What you are asked to do –
Read the records beneath this task and copy every line that contains the string "SOGGA".

Input data –
Relaxed structures: LiCaAs

The outermost plane of Ca on both faces of a (001) film of LiCaAs was replaced by Sr, Cd or Ba. The film has 12 atoms in its cell. They relaxed, at the in-plane lattice that an earlier step gave it.

A (001) film of LiCaAs, about 8 Å thick, relaxed in PBEsol (our DFT code):
12
Lattice="7.1556 0 0 0 4.2708 0 0 0 19.9969" pbc="T T F"
Ca 6.993 1.068 6.698
Li 2.78 3.203 7.431
As 5.334 3.203 7.357
Li 4.455 1.068 8.325
As 1.91 1.068 8.714
Ca 7.15 3.203 9.647
Ca 3.572 3.203 10.35
As 5.487 1.068 11.283
Li 0.877 1.068 11.672
As 1.756 3.203 12.64
Li 6.358 3.203 12.566
Ca 3.415 1.068 13.299

A (001) film of LiCaAs, about 8 Å thick, relaxed in SOGGA (VASP):
12
Lattice="7.1556 0 0 0 4.2708 0 0 0 19.9969" pbc="T T F"
Ca 6.992 1.068 6.704
Li 2.776 3.203 7.437
As 5.325 3.203 7.36
Li 4.476 1.068 8.373
As 1.91 1.068 8.729
Ca 7.143 3.203 9.645
Ca 3.565 3.203 10.352
As 5.488 1.068 11.268
Li 0.898 1.068 11.624
As 1.748 3.203 12.637
Li 6.354 3.203 12.56
Ca 3.414 1.068 13.293

A (001) film of LiCaAs, about 8 Å thick, relaxed in r2SCAN (our DFT code):
12
Lattice="7.1556 0 0 0 4.2708 0 0 0 19.9969" pbc="T T F"
Ca 7.011 1.068 6.639
As 5.346 3.203 7.307
Li 2.786 3.203 7.406
Li 4.407 1.068 8.173
As 1.916 1.068 8.667
Ca 0.001 3.203 9.647
Ca 3.579 3.203 10.35
As 5.493 1.068 11.33
Li 0.829 1.068 11.824
Li 6.364 3.203 12.591
As 1.768 3.203 12.69
Ca 3.433 1.068 13.358

A (001) film of LiCaAs, about 8 Å thick, with Sr for the outermost Ca, relaxed in PBEsol (our DFT code):
12
Lattice="7.1556 0 0 0 4.2708 0 0 0 19.6018" pbc="T T F"
Sr 7.05 1.068 6.248
As 5.29 3.203 7.118
Li 2.781 3.203 7.303
Li 4.485 1.068 8.175
As 1.905 1.068 8.554
Ca 7.112 3.203 9.397
Ca 3.534 3.203 10.205
As 5.483 1.068 11.048
Li 0.907 1.068 11.427
Li 6.359 3.203 12.299
As 1.712 3.203 12.483
Sr 3.472 1.068 13.354

A (001) film of LiCaAs, about 8 Å thick, with Sr for the outermost Ca, relaxed in SOGGA (VASP):
12
Lattice="7.1556 0 0 0 4.2708 0 0 0 19.6018" pbc="T T F"
Sr 7.049 1.068 6.257
As 5.283 3.203 7.125
Li 2.776 3.203 7.305
Li 4.498 1.068 8.206
As 1.906 1.068 8.563
Ca 7.11 3.203 9.399
Ca 3.533 3.203 10.202
As 5.484 1.068 11.038
Li 0.92 1.068 11.396
Li 6.354 3.203 12.296
As 1.705 3.203 12.477
Sr 3.471 1.068 13.345

A (001) film of LiCaAs, about 8 Å thick, with Sr for the outermost Ca, relaxed in r2SCAN (our DFT code):
12
Lattice="7.1556 0 0 0 4.2708 0 0 0 19.6018" pbc="T T F"
Sr 7.075 1.068 6.177
As 5.297 3.203 7.046
Li 2.793 3.203 7.295
Li 4.452 1.068 8.061
As 1.907 1.068 8.523
Ca 7.099 3.203 9.378
Ca 3.521 3.203 10.223
As 5.485 1.068 11.079
Li 0.875 1.068 11.541
Li 6.37 3.203 12.306
As 1.719 3.203 12.556
Sr 3.497 1.068 13.425

A (001) film of LiCaAs, about 8 Å thick, with Cd for the outermost Ca, relaxed in PBEsol (our DFT code):
12
Lattice="7.1556 0 0 0 4.2708 0 0 0 19.6018" pbc="T T F"
Cd 6.937 1.068 7.051
Li 2.701 3.203 7.113
As 5.373 3.203 7.099
Li 4.481 1.068 8.113
As 1.955 1.068 8.598
Ca 0.02 3.203 9.478
Ca 3.598 3.203 10.123
As 5.533 1.068 11.004
Li 0.903 1.068 11.488
As 1.795 3.203 12.503
Li 6.279 3.203 12.489
Cd 3.359 1.068 12.551

A (001) film of LiCaAs, about 8 Å thick, with Cd for the outermost Ca, relaxed in SOGGA (VASP):
12
Lattice="7.1556 0 0 0 4.2708 0 0 0 19.6018" pbc="T T F"
Cd 6.932 1.068 7.066
Li 2.7 3.203 7.121
As 5.367 3.203 7.101
Li 4.496 1.068 8.156
As 1.955 1.068 8.608
Ca 0.017 3.203 9.479
Ca 3.595 3.203 10.122
As 5.533 1.068 10.994
Li 0.918 1.068 11.446
Cd 3.355 1.068 12.536
As 1.789 3.203 12.5
Li 6.277 3.203 12.48

A (001) film of LiCaAs, about 8 Å thick, with Ba for the outermost Ca, relaxed in PBEsol (our DFT code) (doubtful):
12
Lattice="7.1556 0 0 0 4.2708 0 0 0 19.6018" pbc="T T F"
Ba 7.098 1.068 6.005
As 5.276 3.203 7.088
Li 2.776 3.203 7.347
Li 4.501 1.068 8.198
As 1.886 1.068 8.569
Ca 7.086 3.203 9.369
Ca 3.508 3.203 10.233
As 5.464 1.068 11.033
Li 0.923 1.068 11.404
Li 6.353 3.203 12.255
As 1.698 3.203 12.513
Ba 3.52 1.068 13.597

A (001) film of LiCaAs, about 8 Å thick, with Ba for the outermost Ca, relaxed in SOGGA (VASP):
12
Lattice="7.1556 0 0 0 4.2708 0 0 0 19.6018" pbc="T T F"
Ba 7.095 1.068 6.02
As 5.273 3.203 7.097
Li 2.771 3.203 7.345
Li 4.51 1.068 8.22
As 1.887 1.068 8.573
Ca 7.086 3.203 9.375
Ca 3.509 3.203 10.227
As 5.464 1.068 11.029
Li 0.932 1.068 11.382
Li 6.349 3.203 12.257
As 1.695 3.203 12.505
Ba 3.517 1.068 13.581

A (001) film of LiCaAs, about 8 Å thick, with Ba for the outermost Ca, relaxed in r2SCAN (our DFT code):
12
Lattice="7.1556 0 0 0 4.2708 0 0 0 19.6018" pbc="T T F"
Ba 7.13 1.068 5.921
As 5.275 3.203 7.004
Li 2.788 3.203 7.351
Li 4.477 1.068 8.106
As 1.888 1.068 8.552
Ca 7.064 3.203 9.339
Ca 3.486 3.203 10.263
As 5.466 1.068 11.05
Li 0.899 1.068 11.496
Li 6.366 3.203 12.25
As 1.698 3.203 12.597
Ba 3.552 1.068 13.681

Reply to the task –
A (001) film of LiCaAs, about 8 Å thick, relaxed in SOGGA (VASP):
A (001) film of LiCaAs, about 8 Å thick, with Sr for the outermost Ca, relaxed in SOGGA (VASP):
A (001) film of LiCaAs, about 8 Å thick, with Cd for the outermost Ca, relaxed in SOGGA (VASP):
A (001) film of LiCaAs, about 8 Å thick, with Ba for the outermost Ca, relaxed in SOGGA (VASP):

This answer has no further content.